Oh, and I wrote zero words of new fiction despite bringing the Chromebook. It was truly a reset time.
Happenstance TV Watching
What we did each night was watch some TV. During the regular TV season, the wife and I have a few staple shows we watch together and a few we watch separately. Down in Corpus, we watched together every night while the boy entertained himself with YouTube and other streaming shows.
Now, we subscribe to Netflix and Amazon and the streaming-compatible DVD player in the rented condo likely could have been programmed with our passwords, but each night, we opted to "just see what's on." One night was a DVD my wife bought from Half Price for $2. It was for a show called "Maggie," starring Arnold Schwarzenegger. It wasn't great. One night was a 1983 Charles Bronson film "10 to Midnight," a markedly better movie but by no means great. We both chuckled about 80s action movies/police movies, especially considering the abrupt ending. The other nights were unmemorable except for the bulk of Lethal Weapon 2.

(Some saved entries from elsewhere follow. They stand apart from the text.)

They can include metastable forms and reference structures, such as a clean host or a free molecule. Learned potentials proposed many of the starting structures, and made any amorphous part.

A slab (C14H42O108RuSn48), relaxed in r2SCAN+rVV10 with the first 90 atoms held:
213
Lattice="11.7086 0 0 4.0184 10.9974 0 0 0 39" pbc="T T F"
H 0.828 0.143 5.003
H 3.453 1.976 5.006
H 6.062 3.806 5
H 8.692 5.643 5.003
H 11.317 7.475 5.007
H 13.927 9.304 5.001
O 2.922 1.295 5.444
O 5.537 3.125 5.444
O 8.164 4.962 5.444
O 10.786 6.794 5.445
O 13.402 8.622 5.445
O 4.319 10.459 5.444
H 6.565 1.755 5.693
H 9.187 3.588 5.692
H 11.807 5.422 5.694
H 2.718 7.256 5.695
H 5.341 9.089 5.694
H 7.963 10.921 5.693
O 7.095 1.01 6.107
O 9.716 2.843 6.107
O 12.337 4.676 6.109
O 3.249 6.51 6.108
O 5.871 8.343 6.108
O 8.492 10.176 6.108
O 9.669 0.12 7.24
O 12.29 1.953 7.241
O 3.202 3.786 7.242
O 5.824 5.619 7.24
O 8.445 7.452 7.241
O 11.066 9.284 7.242
Sn 2.659 1.777 7.392
Sn 5.279 3.61 7.392
Sn 7.901 5.443 7.391
Sn 10.522 7.275 7.392
Sn 13.143 9.109 7.392
Sn 4.056 10.942 7.392
Sn 8.5 1.793 7.465
Sn 11.122 3.626 7.466
Sn 2.034 5.459 7.466
Sn 4.655 7.292 7.465
Sn 7.277 9.125 7.465
Sn 9.898 10.958 7.466
O 4.719 1.633 7.638
O 7.339 3.466 7.635
O 9.961 5.299 7.638
O 12.582 7.132 7.638
O 3.494 8.965 7.635
O 6.116 10.798 7.637
O 7.262 0.776 8.745
O 9.883 2.609 8.745
O 12.504 4.442 8.746
O 3.417 6.274 8.745
O 6.038 8.107 8.745
O 8.659 9.94 8.746
O 11.658 0.071 9.449
O 2.571 1.904 9.449
O 5.192 3.738 9.449
O 7.813 5.571 9.449
O 10.434 7.403 9.45
O 13.056 9.236 9.45
Sn 1.314 0.911 10.747
O 5.114 1.058 10.712
Sn 3.936 2.744 10.747
O 7.735 2.891 10.712
Sn 6.556 4.577 10.747
O 10.356 4.724 10.713
Sn 9.178 6.41 10.747
O 12.977 6.557 10.713
Sn 11.799 8.243 10.747
O 3.89 8.39 10.713
Sn 14.42 10.076 10.748
O 6.511 10.223 10.714
Sn 7.173 0.904 10.802
Sn 9.794 2.737 10.802
Sn 12.415 4.57 10.802
Sn 3.328 6.403 10.802
Sn 5.949 8.236 10.802
Sn 8.57 10.069 10.803
O 9.226 0.759 10.857
O 11.847 2.592 10.857
O 2.76 4.425 10.857
O 5.381 6.258 10.858
O 8.002 8.091 10.858
O 10.623 9.924 10.857
O 2.657 1.782 12.054
O 5.278 3.615 12.054
O 7.899 5.448 12.054
O 10.52 7.28 12.055
O 13.141 9.114 12.055
O 4.054 10.947 12.054
O 7.122 0.976 12.85
O 9.745 2.81 12.849
O 12.365 4.642 12.849
O 3.277 6.476 12.85
O 5.898 8.309 12.85
O 8.52 10.141 12.85
O 9.641 0.165 14.045
O 12.262 1.998 14.046
O 3.177 3.832 14.046
O 5.797 5.664 14.046
O 8.417 7.496 14.048
O 11.039 9.331 14.047
Sn 11.694 0.02 14.097
Sn 2.607 1.854 14.097
Sn 5.229 3.686 14.099
Sn 7.849 5.519 14.1
Sn 10.47 7.352 14.1
Sn 13.091 9.184 14.1
Sn 5.844 0.014 14.157
O 4.667 1.7 14.192
Sn 8.466 1.846 14.152
O 7.288 3.532 14.194
Sn 11.087 3.68 14.157
O 9.908 5.365 14.194
Sn 13.709 5.513 14.155
O 12.53 7.198 14.195
Sn 4.621 7.345 14.156
O 3.442 9.031 14.195
Sn 7.241 9.178 14.154
O 6.063 10.864 14.194
O 7.213 0.853 15.456
O 9.83 2.68 15.455
O 12.455 4.516 15.454
O 3.365 6.35 15.456
O 5.986 8.183 15.456
O 8.607 10.013 15.453
O 11.603 0.148 16.155
O 2.518 1.983 16.153
O 5.145 3.814 16.158
O 7.759 5.644 16.159
O 10.383 7.482 16.159
O 13.001 9.314 16.159
O 5.056 1.119 17.252
O 7.688 2.954 17.289
O 10.306 4.79 17.251
O 12.927 6.622 17.273
O 3.839 8.453 17.271
O 6.459 10.286 17.27
Sn 1.282 0.962 17.428
Sn 3.902 2.796 17.431
Sn 6.524 4.628 17.443
Sn 9.145 6.462 17.434
Sn 11.764 8.293 17.439
Sn 14.387 10.124 17.432
Sn 7.119 0.976 17.51
Sn 9.745 2.811 17.51
Sn 12.364 4.644 17.509
Sn 3.278 6.476 17.513
Sn 5.899 8.308 17.512
Sn 8.519 10.143 17.509
O 9.2 0.803 17.687
O 11.823 2.632 17.663
O 2.733 4.469 17.666
O 5.356 6.301 17.672
O 7.976 8.135 17.669
O 10.595 9.964 17.666
O 2.686 1.747 18.788
O 5.309 3.568 18.798
O 7.937 5.411 18.8
O 10.551 7.24 18.8
O 13.169 9.082 18.799
O 4.085 10.909 18.79
H 3.214 1.001 19.203
H 5.833 2.803 19.193
H 8.489 4.668 19.195
H 11.082 6.49 19.206
H 13.7 8.339 19.216
H 4.613 10.16 19.202
O 6.807 1.437 19.45
O 9.551 3.364 19.447
O 12.096 5.111 19.463
O 3.021 6.961 19.463
O 5.636 8.798 19.463
O 8.258 10.627 19.462
H 6.259 0.756 19.866
H 11.527 4.436 19.863
H 2.5 6.277 19.908
H 5.101 8.12 19.902
H 7.717 9.952 19.896
H 9.16 2.708 20.05
H 9.571 0.622 20.249
H 11.728 2.162 20.572
H 7.323 3.722 20.888
H 1.402 0.165 21.232
C 9.652 0.563 21.324
H 9.871 4.849 21.35
H 2.315 1.669 21.435
C 11.875 1.912 21.627
C 1.454 1.101 21.793
C 7.474 3.523 21.938
H 11.935 10.254 21.858
C 10.68 1.16 22.122
H 11.977 2.858 22.166
H 8.958 6.092 22.168
C 12.798 10.82 22.176
C 9.481 5.141 22.329
H 5.816 2.092 22.394
C 6.661 2.669 22.739
H 1.622 0.847 22.842
Ru 8.706 1.917 22.78
C 8.481 4.117 22.766
H 11.375 6.025 22.893
C 10.626 5.351 23.311
C 10.424 0.784 23.482
H 11.115 4.404 23.548
C 13.281 10.95 23.514
C 7.163 2.721 24.075
C 8.284 3.607 24.09
H 10.272 5.785 24.248
H 11.024 1.066 24.335
H 12.843 10.505 24.395
H 6.768 2.184 24.924
H 8.879 3.853 24.956

A slab (C14H42O108RuSn48), relaxed in r2SCAN+rVV10 with the first 90 atoms held:
213
Lattice="11.7086 0 0 4.0184 10.9974 0 0 0 39" pbc="T T F"
H 0.828 0.143 5.003
H 3.453 1.976 5.006
H 6.062 3.806 5
H 8.692 5.643 5.003
H 11.317 7.475 5.007
H 13.927 9.304 5.001
O 2.922 1.295 5.444
O 5.537 3.125 5.444
O 8.164 4.962 5.444
O 10.786 6.794 5.445
O 13.402 8.622 5.445
O 4.319 10.459 5.444
H 6.565 1.755 5.693
H 9.187 3.588 5.692
H 11.807 5.422 5.694
H 2.718 7.256 5.695
H 5.341 9.089 5.694
H 7.963 10.921 5.693
O 7.095 1.01 6.107
O 9.716 2.843 6.107
O 12.337 4.676 6.109
O 3.249 6.51 6.108
O 5.871 8.343 6.108
O 8.492 10.176 6.108
O 9.669 0.12 7.24
O 12.29 1.953 7.241
O 3.202 3.786 7.242
O 5.824 5.619 7.24
O 8.445 7.452 7.241
O 11.066 9.284 7.242
Sn 2.659 1.777 7.392
Sn 5.279 3.61 7.392
Sn 7.901 5.443 7.391
Sn 10.522 7.275 7.392
Sn 13.143 9.109 7.392
Sn 4.056 10.942 7.392
Sn 8.5 1.793 7.465
Sn 11.122 3.626 7.466
Sn 2.034 5.459 7.466
Sn 4.655 7.292 7.465
Sn 7.277 9.125 7.465
Sn 9.898 10.958 7.466
O 4.719 1.633 7.638
O 7.339 3.466 7.635
O 9.961 5.299 7.638
O 12.582 7.132 7.638
O 3.494 8.965 7.635
O 6.116 10.798 7.637
O 7.262 0.776 8.745
O 9.883 2.609 8.745
O 12.504 4.442 8.746
O 3.417 6.274 8.745
O 6.038 8.107 8.745
O 8.659 9.94 8.746
O 11.658 0.071 9.449
O 2.571 1.904 9.449
O 5.192 3.738 9.449
O 7.813 5.571 9.449
O 10.434 7.403 9.45
O 13.056 9.236 9.45
Sn 1.314 0.911 10.747
O 5.114 1.058 10.712
Sn 3.936 2.744 10.747
O 7.735 2.891 10.712
Sn 6.556 4.577 10.747
O 10.356 4.724 10.713
Sn 9.178 6.41 10.747
O 12.977 6.557 10.713
Sn 11.799 8.243 10.747
O 3.89 8.39 10.713
Sn 14.42 10.076 10.748
O 6.511 10.223 10.714
Sn 7.173 0.904 10.802
Sn 9.794 2.737 10.802
Sn 12.415 4.57 10.802
Sn 3.328 6.403 10.802
Sn 5.949 8.236 10.802
Sn 8.57 10.069 10.803
O 9.226 0.759 10.857
O 11.847 2.592 10.857
O 2.76 4.425 10.857
O 5.381 6.258 10.858
O 8.002 8.091 10.858
O 10.623 9.924 10.857
O 2.657 1.782 12.054
O 5.278 3.615 12.054
O 7.899 5.448 12.054
O 10.52 7.28 12.055
O 13.141 9.114 12.055
O 4.054 10.947 12.054
O 9.743 2.809 12.85
O 12.365 4.643 12.849
O 3.276 6.476 12.849
O 5.899 8.309 12.849
O 7.123 0.977 12.851
O 8.521 10.141 12.851
O 9.641 0.165 14.046
O 12.264 1.999 14.048
O 3.176 3.832 14.046
O 5.795 5.663 14.046
O 8.417 7.497 14.047
O 11.039 9.33 14.046
Sn 11.695 0.021 14.098
Sn 2.608 1.854 14.099
Sn 5.228 3.686 14.102
Sn 7.848 5.519 14.099
Sn 10.47 7.352 14.097
Sn 13.092 9.185 14.098
Sn 5.846 0.014 14.156
O 4.667 1.699 14.195
Sn 8.465 1.846 14.158
O 7.287 3.531 14.194
Sn 11.087 3.68 14.155
O 9.908 5.365 14.193
Sn 13.708 5.512 14.155
O 12.53 7.198 14.195
Sn 4.62 7.345 14.153
O 3.442 9.031 14.195
Sn 7.242 9.179 14.156
O 6.064 10.864 14.192
O 7.211 0.848 15.462
O 9.832 2.682 15.455
O 12.454 4.517 15.454
O 3.365 6.351 15.455
O 5.985 8.18 15.452
O 8.609 10.02 15.457
O 11.605 0.149 16.155
O 2.524 1.98 16.158
O 5.139 3.811 16.163
O 7.757 5.645 16.156
O 10.379 7.484 16.153
O 13 9.316 16.156
O 5.068 1.123 17.289
O 7.685 2.954 17.266
O 10.306 4.79 17.257
O 12.928 6.621 17.268
O 3.839 8.452 17.277
O 6.452 10.285 17.253
Sn 1.28 0.965 17.433
Sn 3.901 2.794 17.444
Sn 6.523 4.626 17.439
Sn 9.141 6.46 17.43
Sn 11.764 8.292 17.428
Sn 14.389 10.124 17.429
Sn 7.125 0.977 17.521
Sn 9.744 2.814 17.509
Sn 12.364 4.645 17.51
Sn 3.279 6.474 17.511
Sn 5.901 8.307 17.506
Sn 8.513 10.146 17.512
O 9.206 0.801 17.677
O 11.821 2.637 17.662
O 2.731 4.468 17.672
O 5.354 6.3 17.669
O 7.977 8.135 17.659
O 10.594 9.966 17.692
O 2.684 1.74 18.797
O 5.306 3.579 18.804
O 7.929 5.412 18.795
O 10.553 7.234 18.784
O 13.167 9.074 18.791
O 4.082 10.912 18.794
H 3.21 0.983 19.203
H 5.83 2.839 19.227
H 8.468 4.669 19.205
H 11.082 6.484 19.197
H 13.689 8.323 19.203
H 4.614 10.171 19.208
O 6.925 1.506 19.464
O 9.509 3.327 19.455
O 12.092 5.126 19.463
O 3.011 6.951 19.464
O 5.656 8.792 19.458
O 8.196 10.604 19.457
H 9.004 2.648 19.923
H 11.541 4.451 19.885
H 2.489 6.261 19.899
H 5.135 8.109 19.904
H 7.636 9.921 19.856
H 6.636 0.781 20.036
H 10.383 9.329 20.252
H 9.342 0.451 20.399
H 14.864 9.318 20.827
C 10.461 9.2 21.32
C 9.294 0.448 21.479
H 11.908 7.502 21.527
C 15.076 9.574 21.867
H 4.345 10.074 21.863
H 7.821 2.075 21.951
C 11.264 8.233 21.997
H 9.051 10.748 22.102
C 8.49 1.301 22.298
H 4.232 7.638 22.307
C 9.748 9.949 22.305
C 14.047 10.556 22.327
Ru 11.893 10.233 22.598
H 14.211 7.76 22.65
C 3.451 8.297 22.69
C 11.06 8.381 23.408
C 10.117 9.445 23.589
C 8.719 0.938 23.66
H 3.677 8.506 23.738
C 13.682 10.863 23.678
H 10.652 5.677 23.798
H 12.622 7.184 24.216
H 8.259 1.394 24.524
C 11.611 7.502 24.483
H 9.753 9.8 24.541
H 14.055 10.369 24.562
C 10.728 6.272 24.71
H 9.718 6.568 24.998
H 11.697 8.075 25.41
H 11.136 5.635 25.497

A slab (C14H42O108RuSn48), relaxed in r2SCAN+rVV10 with the first 90 atoms held:
213
Lattice="11.7086 0 0 4.0184 10.9974 0 0 0 39" pbc="T T F"
H 0.828 0.143 5.003
H 3.453 1.976 5.006
H 6.062 3.806 5
H 8.692 5.643 5.003
H 11.317 7.475 5.007
H 13.927 9.304 5.001
O 2.922 1.295 5.444
O 5.537 3.125 5.444
O 8.164 4.962 5.444
O 10.786 6.794 5.445
O 13.402 8.622 5.445
O 4.319 10.459 5.444
H 6.565 1.755 5.693
H 9.187 3.588 5.692
H 11.807 5.422 5.694
H 2.718 7.256 5.695
H 5.341 9.089 5.694
H 7.963 10.921 5.693
O 7.095 1.01 6.107
O 9.716 2.843 6.107
O 12.337 4.676 6.109
O 3.249 6.51 6.108
O 5.871 8.343 6.108
O 8.492 10.176 6.108
O 9.669 0.12 7.24
O 12.29 1.953 7.241
O 3.202 3.786 7.242
O 5.824 5.619 7.24
O 8.445 7.452 7.241
O 11.066 9.284 7.242
Sn 2.659 1.777 7.392
Sn 5.279 3.61 7.392
Sn 7.901 5.443 7.391
Sn 10.522 7.275 7.392
Sn 13.143 9.109 7.392
Sn 4.056 10.942 7.392
Sn 8.5 1.793 7.465
Sn 11.122 3.626 7.466
Sn 2.034 5.459 7.466
Sn 4.655 7.292 7.465
Sn 7.277 9.125 7.465
Sn 9.898 10.958 7.466
O 4.719 1.633 7.638
O 7.339 3.466 7.635
O 9.961 5.299 7.638
O 12.582 7.132 7.638
O 3.494 8.965 7.635
O 6.116 10.798 7.637
O 7.262 0.776 8.745
O 9.883 2.609 8.745
O 12.504 4.442 8.746
O 3.417 6.274 8.745
O 6.038 8.107 8.745
O 8.659 9.94 8.746
O 11.658 0.071 9.449
O 2.571 1.904 9.449
O 5.192 3.738 9.449
O 7.813 5.571 9.449
O 10.434 7.403 9.45
O 13.056 9.236 9.45
Sn 1.314 0.911 10.747
O 5.114 1.058 10.712
Sn 3.936 2.744 10.747
O 7.735 2.891 10.712
Sn 6.556 4.577 10.747
O 10.356 4.724 10.713
Sn 9.178 6.41 10.747
O 12.977 6.557 10.713
Sn 11.799 8.243 10.747
O 3.89 8.39 10.713
Sn 14.42 10.076 10.748
O 6.511 10.223 10.714
Sn 7.173 0.904 10.802
Sn 9.794 2.737 10.802
Sn 12.415 4.57 10.802
Sn 3.328 6.403 10.802
Sn 5.949 8.236 10.802
Sn 8.57 10.069 10.803
O 9.226 0.759 10.857
O 11.847 2.592 10.857
O 2.76 4.425 10.857
O 5.381 6.258 10.858
O 8.002 8.091 10.858
O 10.623 9.924 10.857
O 2.657 1.782 12.054
O 5.278 3.615 12.054
O 7.899 5.448 12.054
O 10.52 7.28 12.055
O 13.141 9.114 12.055
O 4.054 10.947 12.054
O 7.123 0.976 12.849
O 9.742 2.809 12.849
O 12.365 4.642 12.848
O 3.277 6.475 12.849
O 5.9 8.309 12.85
O 8.52 10.14 12.85
O 9.642 0.165 14.046
O 12.262 1.997 14.047
O 3.176 3.832 14.047
O 5.796 5.663 14.044
O 8.417 7.497 14.048
O 11.041 9.33 14.048
Sn 11.694 0.019 14.101
Sn 2.607 1.853 14.099
Sn 5.229 3.685 14.1
Sn 7.849 5.518 14.097
Sn 10.471 7.352 14.097
Sn 13.093 9.184 14.101
Sn 5.845 0.013 14.155
O 4.666 1.699 14.195
Sn 8.465 1.845 14.156
O 7.287 3.531 14.193
Sn 11.086 3.678 14.152
O 9.908 5.365 14.194
Sn 13.709 5.513 14.155
O 12.531 7.198 14.191
Sn 4.623 7.345 14.152
O 3.443 9.03 14.196
Sn 7.242 9.178 14.16
O 6.063 10.863 14.191
O 12.453 4.513 15.449
O 7.211 0.85 15.457
O 9.831 2.684 15.455
O 3.368 6.355 15.457
O 5.983 8.177 15.457
O 8.612 10.015 15.454
O 11.602 0.144 16.161
O 2.518 1.982 16.155
O 5.139 3.817 16.159
O 7.757 5.644 16.154
O 10.384 7.48 16.153
O 13.011 9.31 16.161
O 12.918 6.617 17.249
O 6.458 10.288 17.233
O 5.065 1.122 17.273
O 7.683 2.953 17.272
O 10.308 4.785 17.268
O 3.848 8.454 17.311
Sn 1.282 0.96 17.433
Sn 3.901 2.792 17.435
Sn 6.523 4.627 17.436
Sn 9.147 6.458 17.424
Sn 11.764 8.293 17.434
Sn 14.387 10.126 17.447
Sn 7.123 0.976 17.514
Sn 9.744 2.808 17.512
Sn 12.366 4.64 17.501
Sn 3.273 6.475 17.51
Sn 5.906 8.31 17.515
Sn 8.517 10.143 17.511
O 9.2 0.801 17.672
O 11.821 2.634 17.667
O 2.732 4.463 17.656
O 5.356 6.305 17.696
O 7.981 8.129 17.652
S -11.109 -10.047 4.644
S -7.764 -21.163 4.71
S -3.189 -18.341 4.665
S -9.519 -18.127 4.71
S -4.784 -15.592 4.666
S -1.64 -15.615 4.667
S -11.114 -15.501 4.669
S -7.927 -15.505 4.668
S -0.165 -12.918 4.713
S -9.525 -12.789 4.667
S -6.346 -12.822 4.673
S -3.229 -12.849 4.668
S -7.878 -10.112 4.67
S -4.728 -10.086 4.667
S -6.278 -7.354 4.669
S -3.144 -7.33 4.665
S -1.595 -4.553 4.665
S -11.106 -22.902 7.769
S -9.519 -20.152 7.764
S -6.343 -20.15 7.769
S -11.107 -17.402 7.768
S -7.93 -17.403 7.768
S -4.758 -17.405 7.771
S -1.585 -17.404 7.775
S -12.692 -14.654 7.772
S -9.519 -14.655 7.77
S -6.345 -14.656 7.771
S -3.171 -14.656 7.771
S -11.107 -11.908 7.772
S -7.933 -11.909 7.771
S -4.759 -11.907 7.77
S -1.587 -11.907 7.768
S -9.519 -9.161 7.769
S -6.346 -9.159 7.769
S -3.172 -9.159 7.769
S -4.758 -6.41 7.772
Mo -9.519 -23.817 9.327
Mo -11.106 -21.069 9.323
Mo -7.932 -21.069 9.323
Mo -12.693 -18.321 9.326
Mo -9.519 -18.32 9.322
Mo -6.345 -18.32 9.327
Mo -3.173 -18.321 9.331
Mo -11.106 -15.573 9.327
Mo -7.932 -15.572 9.326
Mo -4.759 -15.572 9.327
Mo -1.586 -15.572 9.33
Mo -12.692 -12.824 9.332
Mo -9.519 -12.824 9.328
Mo -6.346 -12.825 9.327
Mo -3.173 -12.824 9.327
Mo -7.933 -10.077 9.326
Mo -4.76 -10.076 9.326
Mo -6.346 -7.328 9.327
Mo -3.173 -7.329 9.327
S -11.104 -22.898 10.884
S -7.932 -22.899 10.883
S -12.691 -20.152 10.883
S -9.518 -20.152 10.878
S -6.346 -20.152 10.883
S -11.105 -17.405 10.881
S -7.934 -17.404 10.881
S -4.76 -17.402 10.885
S -1.586 -17.403 10.89
S -12.692 -14.658 10.885
S -9.519 -14.656 10.884
S -6.345 -14.656 10.884
S -3.174 -14.654 10.885
S -11.104 -11.906 10.886
S -7.932 -11.907 10.884
S -4.759 -11.907 10.883
S -6.346 -9.16 10.883
S -3.173 -9.159 10.884
S -4.759 -6.413 10.886

A periodic cell (ErMo17S36, charge +1), relaxed in HSE06:
54
Lattice="9.5196 0 0 4.7598 8.2442 0 0 0 12.4361" pbc="T T T"
S 1.76 0.812 1.514
S 7.775 0.824 1.513
S 4.768 0.898 1.546
S 9.519 3.872 1.52
S 7.958 6.425 1.538
S 11.089 6.429 1.544
S 3.156 3.654 1.595
S 6.361 3.657 1.594
S 4.761 6.427 1.589
Mo 3.244 1.776 3.104
Mo 6.275 1.791 3.112
Er 9.515 1.827 3.106
Mo 4.76 4.58 3.105
Mo 7.922 4.677 3.109
Mo 11.093 4.671 3.106
Mo 6.421 7.269 3.101
Mo 9.52 7.33 3.105
Mo 12.622 7.285 3.099
S 3.154 3.657 4.616
S 6.36 3.66 4.621
S 4.759 6.429 4.618
S 1.762 0.814 4.693
S 7.774 0.827 4.698
S 4.763 0.898 4.666
S 9.516 3.871 4.694
S 7.954 6.432 4.673
S 11.092 6.432 4.665
S 3.176 1.831 7.794
S 6.346 1.83 7.794
S 9.521 1.831 7.792
S 4.761 4.579 7.793
S 7.934 4.58 7.793
S 11.107 4.579 7.792
S 6.348 7.327 7.794
S 9.52 7.329 7.793
S 12.695 7.329 7.792
Mo 1.592 0.92 9.325
Mo 4.765 0.921 9.326
Mo 7.938 0.921 9.324
Mo 3.178 3.669 9.324
Mo 6.352 3.669 9.323
Mo 9.524 3.669 9.323
Mo 4.765 6.417 9.324
Mo 7.938 6.417 9.324
Mo 11.111 6.417 9.322
S 3.172 1.833 10.856
S 6.348 1.834 10.855
S 9.52 1.834 10.855
S 4.759 4.582 10.854
S 7.933 4.582 10.853
S 11.107 4.584 10.853
S 6.347 7.33 10.855
S 9.521 7.329 10.854
S 12.692 7.33 10.854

As I've written before, as nice as it is to have so much content available at our fingertips on demand, it's kinda neat to just channel surf and land on something.
That One Little Thing
So how does all this non-writing relate to writing? Well, it happened on Thursday morning on our way out of town. I specifically brought some old proof copies of a few of my books to leave in the condo. Instead, I delivered them to one of those free-standing neighborhood library pop-ups. Seeing as how these were proofs copies, all my marks-ups were scattered through the pages. So I penned a note inside each book letting future readers know what these books were, why they were marked up, but hoping they'd enjoy the story.
And I signed them.
That one little thing sparked the proverbial pilot light in my writing soul that had been too long at a low flame. Why? If I hazard a guess, it's because I was ultimately sharing those stories with others. As much as I enjoy spinning these yarns, I really enjoy sharing them. Yeah, I know ALL writers enjoy sharing their stories, but that doesn't make it untrue.
Moreover, the writing portion of the equation is the one thing over which we writers have 100% control, as JA Konrath so brilliantly pointed out this week.
I've written here about controlling the controllables. Well, earlier this week, prolific author JA Konrath discussed marketing plans by writers. He has a sobering verdict: most are bad.
However, he offered a ray of light to all writers (or all creatives) in the form of a message he'd send to his younger self:
"One brand, one genre, stop experimenting, stop being a perfectionist, and just write five good books a year in the same series. Make sure they are professionally edited and formatted, have great covers and descriptions, keep length under 75k words, and make sure they have updated, clickable bibliographies in the back matter, pre-order pages for the next release, and newsletter sign-up forms."
Head on over to the main post for his in-depth pathway that led him to this conclusion. It is chock full of details.
That's it for this week. A non-writing week full of barely reading. But that's not bad right?